The rule also requires that the motion for leave to intervene be timely, and that no existing party be an adequate representative of the interests intervenors seek to assert. Both of these requirements are met. The motion for leave to intervene was made promptly, and at the time contemplated by our order of December 29, 1983, in the previous appeal. The three school districts which are the principal existing parties are employers. They can hardly be expected to litigate with the interests of their employees uppermost in their minds. The burden resting on intervenors to show that their interests are not adequately represented by existing parties is a "minimal" one, Securities & Exchange Comm'n v. Flight Transportation Corp., 699 F.2d 943, 948 (8th Cir. 1983), citing Trbovich v. United Mine Workers, 404 U.S. 528, 538 n. 10, 92 S. Ct. 630, 636 n. 10, 30 L. Ed. 2d 686 (1972). This burden has been more than met here.

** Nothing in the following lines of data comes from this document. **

Calculated properties

When Cu2InAlO4 [P2/m] (+1.5% uniaxial strain along [010], other dimensions held) is calculated with GGA-PBEsol, the mean nearest-neighbor separation is 1.888 Å, the minimum first-shell distance around Al is 1.900 Å and the maximum distance from Al to its first-shell neighbors is 1.997 Å.
When AgSb2AlTe5 [P3m1] is calculated with TPSS, the electronic density of states near the Fermi level (within about 0.2 eV) is 0.196 states/eV per atom.
When MnNiGa₂ [Fm3̄m] is calculated with GGA-PBE (remark: doubtful), the electronic density of states near the Fermi level (within about 0.2 eV) is 0.640 states/eV per atom.
We ran MACE-MPA-0 (machine-learned potential) on Li₆CS [P6̄m2] and found that its cell volume per atom is 12.1 A^3/atom.
When ZrFe4Al8 [I4/mmm] (spins ferromagnetic) is calculated with LAK, the magnetic moment per atom is 0.54 μ_B/atom.
We ran r²SCAN on GeSe2 [Fdd2] (+2.25% biaxial strain in the (001) plane) and found that its me* is 4.55 m_e.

The judgment is reversed, and the cause remanded to the District Court with instructions to grant the appellants' motion for leave to intervene as parties in the remedy phase of this case. Their intervention shall be for the purpose of litigating the issues raised in their complaint, the protection of their existing contractual rights and their right to bargain collectively. The granting of this motion for leave to intervene need not result in any postponement of the continuation of the trial, now set for July 30, 1984. Intervenors, in other words, must take the lawsuit as they find it. Indeed, we do not understand them to contend otherwise. Their brief does not request any postponement in the previously set trial date.
Reversed and remanded with instructions.